## PROMPT
Write the listing out again, exactly as it reads below.

## DATASET RECORDS
Relaxed structures: TiCo3

The outermost plane of Co on both faces of a (111) film of TiCo3 was replaced by Al, Rh or Pt. The film has 16 atoms in its cell. They relaxed, at the in-plane lattice that an earlier step gave it.

A (111) film of TiCo3, about 8 Å thick, spin-polarized, relaxed in PBEsol:
16
Lattice="5.0151 0 0 -2.5075 4.3432 0 0 0 19.1431" pbc="T T F"
Ti 2.508 1.448 6.49
Co 0 1.435 6.551
Co -1.264 3.625 6.551
Co 1.264 3.625 6.551
Co 1.26 0.727 8.519
Co 3.756 0.727 8.519
Co 2.508 2.889 8.519
Ti 0 2.895 8.587
Ti 0 0 10.556
Co 2.508 0.007 10.624
Co 1.26 2.168 10.624
Co 3.756 2.168 10.624
Co 0 1.46 12.592
Co -1.243 3.613 12.592
Co 1.243 3.613 12.592
Ti 2.508 1.448 12.653

A (111) film of TiCo3, about 8 Å thick, with Al for the outermost Co, relaxed in PBEsol:
16
Lattice="5.0151 0 0 -2.5075 4.3432 0 0 0 19.164" pbc="T T F"
Al 0 1.434 6.222
Al -1.266 3.626 6.222
Al 1.266 3.626 6.222
Ti 2.508 1.448 6.739
Co 1.246 0.719 8.546
Co 3.769 0.719 8.546
Co 2.508 2.905 8.546
Ti 0 2.895 8.648
Ti 0 0 10.516
Co -1.246 2.176 10.618
Co 1.246 2.176 10.618
Co 0 4.334 10.618
Ti 2.508 1.448 12.425
Al 0 1.462 12.942
Al -1.242 3.612 12.942
Al 1.242 3.612 12.942

A (111) film of TiCo3, about 8 Å thick, with Rh for the outermost Co, spin-polarized, relaxed in PBEsol:
16
Lattice="5.0151 0 0 -2.5075 4.3432 0 0 0 19.164" pbc="T T F"
Rh 0 1.444 6.432
Rh -1.257 3.621 6.432
Rh 1.257 3.621 6.432
Ti 2.508 1.448 6.6
Ti 0 2.895 8.537
Co 1.266 0.731 8.587
Co 3.749 0.731 8.587
Co 2.508 2.881 8.587
Ti 0 0 10.627
Co 2.508 0.015 10.577
Co 1.266 2.164 10.577
Co 3.749 2.164 10.577
Ti 2.508 1.448 12.563
Rh 0 1.451 12.732
Rh -1.251 3.617 12.732
Rh 1.251 3.617 12.732

A (111) film of TiCo3, about 8 Å thick, with Pt for the outermost Co, spin-polarized, relaxed in PBEsol:
16
Lattice="5.0151 0 0 -2.5075 4.3432 0 0 0 19.164" pbc="T T F"
Pt 0 1.448 6.249
Pt -1.254 3.619 6.249
Pt 1.254 3.619 6.249
Ti 2.508 1.448 6.67
Ti 0 2.895 8.414
Co 1.246 0.72 8.621
Co 3.769 0.72 8.621
Co 2.508 2.904 8.621
Co -1.246 2.176 10.543
Co 1.246 2.176 10.543
Co 0 4.335 10.543
Ti 0 0 10.75
Ti 2.508 1.448 12.494
Pt 0 1.448 12.915
Pt -1.254 3.619 12.915
Pt 1.254 3.619 12.915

## OUTPUT OF THE TASK
Relaxed structures: TiCo3

The outermost plane of Co on both faces of a (111) film of TiCo3 was replaced by Al, Rh or Pt. The film has 16 atoms in its cell. They relaxed, at the in-plane lattice that an earlier step gave it.

A (111) film of TiCo3, about 8 Å thick, spin-polarized, relaxed in PBEsol:
16
Lattice="5.0151 0 0 -2.5075 4.3432 0 0 0 19.1431" pbc="T T F"
Ti 2.508 1.448 6.49
Co 0 1.435 6.551
Co -1.264 3.625 6.551
Co 1.264 3.625 6.551
Co 1.26 0.727 8.519
Co 3.756 0.727 8.519
Co 2.508 2.889 8.519
Ti 0 2.895 8.587
Ti 0 0 10.556
Co 2.508 0.007 10.624
Co 1.26 2.168 10.624
Co 3.756 2.168 10.624
Co 0 1.46 12.592
Co -1.243 3.613 12.592
Co 1.243 3.613 12.592
Ti 2.508 1.448 12.653

A (111) film of TiCo3, about 8 Å thick, with Al for the outermost Co, relaxed in PBEsol:
16
Lattice="5.0151 0 0 -2.5075 4.3432 0 0 0 19.164" pbc="T T F"
Al 0 1.434 6.222
Al -1.266 3.626 6.222
Al 1.266 3.626 6.222
Ti 2.508 1.448 6.739
Co 1.246 0.719 8.546
Co 3.769 0.719 8.546
Co 2.508 2.905 8.546
Ti 0 2.895 8.648
Ti 0 0 10.516
Co -1.246 2.176 10.618
Co 1.246 2.176 10.618
Co 0 4.334 10.618
Ti 2.508 1.448 12.425
Al 0 1.462 12.942
Al -1.242 3.612 12.942
Al 1.242 3.612 12.942

A (111) film of TiCo3, about 8 Å thick, with Rh for the outermost Co, spin-polarized, relaxed in PBEsol:
16
Lattice="5.0151 0 0 -2.5075 4.3432 0 0 0 19.164" pbc="T T F"
Rh 0 1.444 6.432
Rh -1.257 3.621 6.432
Rh 1.257 3.621 6.432
Ti 2.508 1.448 6.6
Ti 0 2.895 8.537
Co 1.266 0.731 8.587
Co 3.749 0.731 8.587
Co 2.508 2.881 8.587
Ti 0 0 10.627
Co 2.508 0.015 10.577
Co 1.266 2.164 10.577
Co 3.749 2.164 10.577
Ti 2.508 1.448 12.563
Rh 0 1.451 12.732
Rh -1.251 3.617 12.732
Rh 1.251 3.617 12.732

A (111) film of TiCo3, about 8 Å thick, with Pt for the outermost Co, spin-polarized, relaxed in PBEsol:
16
Lattice="5.0151 0 0 -2.5075 4.3432 0 0 0 19.164" pbc="T T F"
Pt 0 1.448 6.249
Pt -1.254 3.619 6.249
Pt 1.254 3.619 6.249
Ti 2.508 1.448 6.67
Ti 0 2.895 8.414
Co 1.246 0.72 8.621
Co 3.769 0.72 8.621
Co 2.508 2.904 8.621
Co -1.246 2.176 10.543
Co 1.246 2.176 10.543
Co 0 4.335 10.543
Ti 0 0 10.75
Ti 2.508 1.448 12.494
Pt 0 1.448 12.915
Pt -1.254 3.619 12.915
Pt 1.254 3.619 12.915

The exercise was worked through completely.